CG3D: Compositional Generation for Text-to-3D via Gaussian Splatting
Alexander Vilesov, Pradyumna Chari, Achuta Kadambi
TL;DR
CG3D introduces an explicit compositional framework for text-to-3D generation using Gaussian radiance fields, enabling scalable multi-object scenes with physically realistic interactions. It combines structured scene graphs with Score Distillation Sampling guidance and a physics-based finetuning stage to ensure gravity and contact constraints are respected. The approach supports object-level editing, radiance-field distillation for memory efficiency, and extensive ablations, achieving strong performance against baselines in zero-shot compositional tasks.

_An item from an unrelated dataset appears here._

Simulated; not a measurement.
{"material": "amorphous Si₅₂Al₄₈ oxide", "family": "silicate glasses and oxynitrides", "design": {"base": "Si", "second": "Al", "second_percent": 48, "third": null, "third_percent": 0, "fourth": null, "fourth_percent": 0, "nitrogen": 0}, "nominal_atomic_percent": {"Al": 17.39, "O": 63.77, "Si": 18.84}, "method": "One cell of this glass, which learned potentials quenched from the melt and DFT then relaxed. One cell's values scatter about the glass's. Springs kept the hot anions from pairing. So fast a quench leaves more disorder than a real glass has, and the composition may really crystallise or unmix. VASP then calculated the cells in r²SCAN+rVV10 at one k-point, without spin. A cell counts as relaxed if no force is over 0.15 eV/Å. A learned potential proposes how the ions follow a strain or a field, and directions in which it slides are pinned. That can leave one cell's modulus a fifth too high. The moduli are Voigt's averages, an upper bound. Neighbours are counted within 1.32 times the cation's usual distance to its three nearest anions, and their means are over the cations. The mean bond length averages each kind of bond's median. The formation energy is from the elements' crystals and molecules, whose runs had their own cutoff and k-meshes, with no correction. The electrons' responses are plain r²SCAN's. The spectrum is of independent electrons on a finer mesh, with the empty bands raised by HSE06's shift. Tauc's line is fitted where α is 30,000 to 200,000 per cm, and no gap is given where it ends well below the cells' lowest transitions. The index is at 633 nm, from ε∞ in a finite field, with that spectrum's dispersion.", "check_against_measurements": {"summary": "Against measurements on dense films and bulk glasses of oxides and oxynitrides, this method's mean error, and its root-mean-square error in a change, were: density 1% low and 5% (45 cases); Young's modulus 18% low and 21% (29 cases); index 1% high and 3% (34 cases); dielectric constant κ 3% low and 37% (76 cases); Tauc gap 13% low and 23% (31 cases, and 1 with no value). Over amorphous materials of all sorts, they were 1% high and 2% for 50 bond lengths, and 1% high and 13% for 53 coordination numbers. No formation energy or thermal conductivity was compared.", "properties": {"density": {"bar": "met", "least_change_taken_as_resolved": "12%"}, "Young's modulus": {"bar": "missed, with an error in a change of 21% (23% among films), against a bar of 11% and 64% for predicting no change", "least_change_taken_as_resolved": "26%"}, "refractive index": {"bar": "missed, with an error in a change of 4.1% among films, against a bar of 3.5% and 19% for predicting no change", "least_change_taken_as_resolved": "7%"}, "dielectric constant κ": {"bar": "missed, with an error in a change of 37% (45% among films), against a bar of 15% and 90% for predicting no change", "least_change_taken_as_resolved": "57%"}, "Tauc gap": {"bar": "missed, with an error in a change of 23%, against a bar of 9% and 39% for predicting no change", "least_change_taken_as_resolved": "26%"}, "mean bond length": {"bar": "missed, with an error in a change of 2.7% among films, against a bar of 2% and 22% for predicting no change", "least_change_taken_as_resolved": "4%"}, "mean coordination number": {"bar": "missed, with an error in a change of 13% (15% among films), against a bar of 10% and 69% for predicting no change", "least_change_taken_as_resolved": "17%"}}}, "atoms_in_the_cell": {"Al": 18, "O": 65, "Si": 19}, "density_g_per_cm3": 2.371, "youngs_modulus_gpa": 73.131, "mean_coordination": 4.054, "mean_bond_length_angstrom": 1.684, "formation_energy_ev_per_atom": -3.014, "static_dielectric_constant": 4.834, "refractive_index": 1.512, "tauc_gap_ev": 6.156, "bulk_modulus_gpa": 43.201, "shear_modulus_gpa": 30.024, "electronic_dielectric_constant": 2.258, "hse06_gap_between_levels_at_gamma_ev": 5.567, "failures": [], "structure_from_the_learned_potential": {"cubic_cell_side_angstrom": 11.316, "positions_angstrom": {"Al": [[9.493, 8.568, 5.981], [5.487, 8.987, 6.431], [10.114, 3.749, 6.538], [9.719, 3.365, 2.282], [1.358, 4.013, 7.447], [3.127, 3.735, 2.375], [7.434, 4.335, 4.194], [7.864, 8.227, 8.439], [0.099, 8.33, 11.243], [3.943, 10.838, 8.574], [7.617, 6.852, 1.836], [5.963, 1.589, 5.375], [1.589, 7.702, 5.948], [3.723, 1.718, 0.664], [1.042, 0.024, 7.833], [7.757, 1.585, 0.104], [1.965, 11.088, 10.802], [5.048, 5.91, 5.923]], "O": [[11.101, 2.421, 1.978], [9.591, 2.086, 9.488], [6.936, 0.544, 6.225], [2.723, 7.064, 10.206], [3.618, 10.922, 4.29], [9.506, 4.681, 10.065], [4.653, 6.17, 4.255], [2.033, 4.09, 3.626], [5.208, 9.979, 2.264], [1.597, 7.797, 7.756], [9.168, 7.109, 2.573], [3.369, 0.09, 0.415], [6.762, 1.684, 1.563], [0.168, 7.482, 9.557], [0.22, 9.939, 8.493], [7.715, 8.975, 9.941], [2.319, 0.122, 9.069], [2.254, 2.757, 1.106], [1.76, 6.13, 5.369], [6.826, 5.359, 2.878], [0.283, 3.291, 10.775], [5.829, 0.624, 3.796], [9.31, 5.221, 6.441], [0.704, 0.783, 0.088], [1.719, 5.317, 8.516], [4.506, 2.55, 10.749], [4.488, 2.076, 5.992], [9.567, 8.327, 7.856], [5.809, 7.301, 2.134], [8.34, 7.399, 5.505], [4.189, 10.231, 6.853], [4.238, 5.009, 1.945], [7.513, 6.613, 7.919], [11.153, 1.195, 7.661], [0.431, 4.035, 5.773], [5.076, 7.39, 6.755], [1.75, 9.262, 11.085], [10.045, 4.975, 1.409], [4.331, 2.309, 2.341], [9.078, 2.405, 6.822], [9.901, 9.142, 0.107], [11.262, 5.704, 3.539], [6.981, 2.2, 10.035], [8.704, 0.049, 8.072], [8.968, 10.176, 5.718], [8.978, 3.695, 3.785], [2.549, 2.812, 7.544], [0.202, 7.174, 1.237], [11.238, 8.318, 6.213], [8.661, 3.154, 0.765], [6.35, 2.894, 4.078], [11.032, 3.794, 8.151], [1.8, 11.132, 6.3], [7.29, 8.774, 1.061], [4.066, 4.652, 6.518], [3.859, 9.305, 9.365], [8.212, 11.206, 0.133], [5.168, 0.6, 9.002], [5.181, 3.123, 8.294], [2.645, 8.809, 5.252], [5.79, 9.437, 4.771], [4.435, 8.438, 0.364], [7.789, 5.872, 0.392], [7.012, 9.438, 7.333], [6.84, 5.216, 5.672]], "Si": [[5.64, 8.75, 1.355], [1.063, 4.986, 4.515], [8.012, 6.135, 6.47], [5.463, 2.101, 9.527], [2.978, 10.314, 5.662], [0.709, 2.266, 0.671], [9.603, 1.389, 7.98], [4.072, 3.165, 7.111], [1.651, 6.771, 9.049], [8.373, 9.632, 11.234], [10.554, 6.369, 2.232], [5.078, 10.448, 3.793], [5.225, 5.879, 2.836], [7.917, 10.762, 6.787], [5.861, 1.946, 2.788], [10.47, 3.435, 9.638], [8.856, 4.721, 0.209], [3.245, 8.557, 10.599], [11.226, 8.477, 8.011]]}}, "structure_relaxed_by_dft": {"cubic_cell_side_angstrom": 11.298, "positions_angstrom": {"Al": [[9.477, 8.55, 5.97], [5.48, 8.966, 6.424], [10.09, 3.738, 6.517], [9.708, 3.363, 2.283], [1.352, 4.0, 7.425], [3.127, 3.728, 2.363], [7.423, 4.334, 4.202], [7.843, 8.21, 8.433], [0.102, 8.32, 11.223], [3.95, 10.816, 8.553], [7.608, 6.847, 1.848], [5.949, 1.591, 5.373], [1.585, 7.683, 5.943], [3.723, 1.721, 0.658], [1.043, 0.029, 7.821], [7.753, 1.596, 0.108], [1.969, 11.073, 10.777], [5.022, 5.896, 5.922]], "O": [[11.091, 2.43, 1.963], [9.586, 2.089, 9.492], [6.919, 0.544, 6.221], [2.726, 7.045, 10.189], [3.608, 10.9, 4.272], [9.492, 4.689, 10.049], [4.64, 6.165, 4.255], [2.047, 4.075, 3.626], [5.207, 9.975, 2.254], [1.597, 7.786, 7.747], [9.16, 7.109, 2.576], [3.371, 0.088, 0.415], [6.752, 1.681, 1.561], [0.168, 7.465, 9.547], [0.224, 9.929, 8.488], [7.682, 8.98, 9.922], [2.329, 0.117, 9.047], [2.263, 2.761, 1.092], [1.748, 6.103, 5.384], [6.82, 5.356, 2.886], [0.304, 3.311, 10.748], [5.818, 0.626, 3.794], [9.292, 5.215, 6.415], [0.712, 0.793, 0.064], [1.713, 5.302, 8.494], [4.503, 2.542, 10.716], [4.459, 2.05, 5.978], [9.545, 8.314, 7.849], [5.805, 7.299, 2.145], [8.306, 7.391, 5.503], [4.182, 10.21, 6.835], [4.238, 5.003, 1.937], [7.5, 6.592, 7.925], [11.13, 1.193, 7.651], [0.426, 4.007, 5.755], [5.051, 7.374, 6.756], [1.747, 9.249, 11.055], [10.023, 4.973, 1.407], [4.326, 2.311, 2.333], [9.046, 2.404, 6.825], [9.883, 9.117, 0.091], [11.253, 5.687, 3.529], [6.984, 2.212, 10.016], [8.681, 0.05, 8.078], [8.966, 10.165, 5.726], [8.966, 3.692, 3.788], [2.537, 2.79, 7.562], [0.218, 7.167, 1.233], [11.218, 8.297, 6.202], [8.65, 3.151, 0.763], [6.341, 2.894, 4.081], [11.006, 3.8, 8.126], [1.786, 11.104, 6.284], [7.281, 8.764, 1.054], [4.033, 4.63, 6.495], [3.873, 9.287, 9.35], [8.209, 11.203, 0.138], [5.177, 0.598, 8.971], [5.188, 3.118, 8.26], [2.637, 8.784, 5.23], [5.783, 9.421, 4.766], [4.416, 8.41, 0.381], [7.767, 5.875, 0.4], [6.999, 9.419, 7.32], [6.81, 5.205, 5.677]], "Si": [[5.635, 8.738, 1.351], [1.064, 4.965, 4.508], [7.987, 6.123, 6.469], [5.471, 2.1, 9.498], [2.969, 10.291, 5.646], [0.718, 2.275, 0.659], [9.581, 1.389, 7.984], [4.052, 3.146, 7.099], [1.649, 6.752, 9.036], [8.358, 9.626, 11.214], [10.544, 6.364, 2.227], [5.074, 10.432, 3.786], [5.218, 5.877, 2.837], [7.902, 10.748, 6.785], [5.853, 1.948, 2.787], [10.46, 3.447, 9.622], [8.831, 4.722, 0.208], [3.245, 8.538, 10.58], [11.205, 8.466, 8.003]]}}, "run_times": ["melt and quench on the learned potential PET-MAD-S 1.6 (with VASP's single points, to correct its pressure), 2 runs (102 atoms): 4,038 to 8,726 s each on 4 vCPUs (AMD EPYC, Intel Xeon).", "r²SCAN+rVV10 relaxation in VASP, 6 runs (97 to 102 atoms): 244 to 428 s each on 16 vCPUs (AMD EPYC, Intel Xeon).", "r²SCAN response to a field in VASP, 4 runs (97 to 102 atoms): 554 to 1,628 s each on 16 vCPUs (AMD EPYC, Intel Xeon).", "r²SCAN+rVV10 force constants in VASP, 4 runs (97 to 102 atoms): 451 to 645 s each on 16 vCPUs (AMD EPYC, Intel Xeon).", "r²SCAN+rVV10 elastic constants in VASP, with no result: 1,181 s on 16 vCPUs (AMD EPYC).", "HSE06 levels in VASP, 4 runs (97 to 102 atoms): 114 to 128 s each on 16 vCPUs (AMD EPYC, Intel Xeon).", "r²SCAN optical spectrum in VASP, 4 runs (97 to 102 atoms): 387 to 693 s each on 16 vCPUs (AMD EPYC, Intel Xeon).", "melt and quench on the learned potential PET-MAD-S 1.6, 4 runs (97 to 102 atoms): 3,425 to 6,563 s each on 4 vCPUs (AMD EPYC, Intel Xeon).", "r²SCAN response to a field in VASP (again, by damped steps, as the Born charges had missed their sum rule), 3 runs (97 to 102 atoms): 1,626 to 2,547 s each on 16 vCPUs (AMD EPYC).", "r²SCAN+rVV10 elastic constants in VASP, 5 runs (97 to 102 atoms): 602 to 1,305 s each on 16 vCPUs (AMD EPYC, Intel Xeon)."]}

By decoupling objects and interactions and leveraging explicit geometry, CG3D enables flexible, editable, and physically plausible 3D scene creation from text prompts without retraining diffusion models.
Abstract
With the onset of diffusion-based generative models and their ability to generate text-conditioned images, content generation has received a massive invigoration. Recently, these models have been shown to provide useful guidance for the generation of 3D graphics assets. However, existing work in text-conditioned 3D generation faces fundamental constraints: (i) inability to generate detailed, multi-object scenes, (ii) inability to textually control multi-object configurations, and (iii) physically realistic scene composition. In this work, we propose CG3D, a method for compositionally generating scalable 3D assets that resolves these constraints. We find that explicit Gaussian radiance fields, parameterized to allow for compositions of objects, possess the capability to enable semantically and physically consistent scenes. By utilizing a guidance framework built around this explicit representation, we show state of the art results, capable of even exceeding the guiding diffusion model in terms of object combinations and physics accuracy.